Last week one of my friends posted on Facebook that she was often reminded of how different her holiday preparations were from her grandmothers. I think of this more often when making latkes with my food processor, but it’s a good point. Our grandmothers did not for the most part crashing through their work days six hours before a holiday dinner. But they also didn’t have food processors, microwaves, and husbands who do some of the labor and in some cases all. The new year fell inconveniently on a weds this year meaning that Manuel had a meeting until 4:30 and I had various things to do during day which kept me out of the house until I picked up Eli at 3:15 leaving about two hours to get everything ready. The big kids were at play date and Eli and I set about to make a holiday meal which involved for starters him cutting his toy apple over and over again and pretending to be a shofar—a truly grating sound. (I promptly started blasting Velvet Underground to encourage another kind of expression) I turned into some combo of mad chef and hyperactive 7 year old and was running around the house trying to make kooogle, honey cake and other things in record time. The consequence of rushing and tired eyes from an eye doctor appointment was four cuts on my hands and burns in various places and lots of completely inappropriate cursing. At a low point Eli stirred the koogle all by himself and then put a batch to bake in his toy oven, dripping a delightful mix of eggs, sugar and butter all over the floor. Every third word was completely inappropriate for a preschooler and had a jump back from the toy oven move. While I cleaned up that mess he tried to tune the piano--this meant standing on the piano keyboard which he accomplished with a series of stepstool and banging on it with a "fork" and hammer. He heard the tuner explain to Rebecca about pitchforks and the hammers inside. I think he got the words but missed the content. Remarkably we pulled it off and Rebecca got home she set about a project of new placemats for the holiday—gorgeous hot pink felt with more glitter than I knew we had in the house. We tried out annual ritual of getting the kids to think about what they might do better next year. Apparently none need any improvement though they all had big advice for each other—missed the boat….. We did however have an interesting theological discussion which requires dialogue to translate the full effect.

Jonathan: Ok I have something to tell you that I’ve never told you.
Me Ok what
J (With gusto and speed) I don’t believe in God.
Me Ok why
J Because of evolution.
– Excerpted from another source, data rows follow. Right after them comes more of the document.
| Formula | Symmetry | System | Theory | Remark | Result |
|---|---|---|---|---|---|
| YMn8Fe4 | Cm | - | DFT (r2SCAN) | - | formation enthalpy 0.03 eV atom⁻¹ |
| hexagonal FeInO3 | P63/mmc | - | hybrid DFT (HSE06) | - | calculated direct gap Eg^dir 3.10 eV; bandgap calculated with spin–orbit coupling (SOC) 3.06 eV |
| Sc3AsS2 | Immm | - | r²SCAN with the coupling to phonons | - | Sommerfeld coefficient γ (r2SCAN, SOC-corrected where applicable) 9.05 mJ/(mol K²) |
| Cd(C6H6PO2)Cl·H2O | C2/c | - | DFT (r2SCAN) | - | electronic part of the relative permittivity at the r²SCAN level 2.92 |
| Sc2Ni3 | Cmce | - | DFT (r2SCAN) | - | volume per atom 14.9 A^3/atom |
| LaAgTe2 | P21/c | - | MPB, on r²SCAN with the gap of HSE06 | - | minimum pitch between two waveguides at 1310 nm 914 nm |
| MgCO3 (magnesium carbonate) | R-3c | temperature: 300, grain: 20 | Boltzmann equation in PET-OMat, on a structure that the potential relaxed and DFT didn't | - | average lattice thermal conductivity at room temperature for a grain size of 20 nm (BTE, machine-learning potential) 7.56 W/m·K |
| PbPt2Te3 | P-3m1 | - | rev-vdW-DF2 | - | magnetic moment per atom 0.00 Bohr magnetons per atom |
| Nb2SbO6F | Imma | - | DFT (r2SCAN) | - | crystallographic density Dx 4.97 g/cm³; energy above the lowest-energy combination of other phases 180 meV atom⁻¹; cohesive energy of the solid 5.75 eV atom⁻¹ |
| IrCu | P4/nmm | - | DFT (r2SCAN) | - | calculated energy band gap 0.00 eV |
| L12 LaPd3 | Pm-3m | - | isotropic Eliashberg theory in r²SCAN | - | r2SCAN-based isotropic Migdal–Eliashberg critical temperature corrected for spin-orbit interaction where applicable 0.0 K |
| (100) Ba5Rh6O18 surface | Im-3 | - | DFT (r2SCAN) | perhaps lowered by a distortion | surface energy σ 0.82 J/m^2 |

God didn’t make the world evolution did. Got that man. (the last statement made while looking at the sky.
Rebecca Well Jonathan I understand what you’re saying but I think something differet. (she must have learned this in school her response to disagreement is usually less articulate)
Me. Hmmmm
Manuel Silent and trying not to choke on food from laughing at seriousness of the kids. And at Eli’s ability to just keep singing at the top of his lungs no matter what is going on.
R I believe in G0d
Me hmmm why
R Because of the stories. You know the burning bush how would it have caught on fire and not burned up.
J Can I have more milk?

And that was that. We can’t figure out why Jonathan thought this was some sort of secret or why a surprise. It turns out he’s been discussin his atheisms quite vehemently at Sunday School for quite a while and we were the last to know. Eli meanwhile repeated the conversation on the long van ride from New Jersey. I would have missed it had my mom not said “honey your kid is saying something to you.” I was deeply engaged in reading an Eloisa James Romance on my kindle and purposefully ignoring all of my kids and my parents. Eli’s version was shorter. “I don’t twust God cause of the evolutionary war.”

The kids hated the koogle and the honey cake causing me to wonder why I ever cook anything. Maybe they are old enough to fast this year.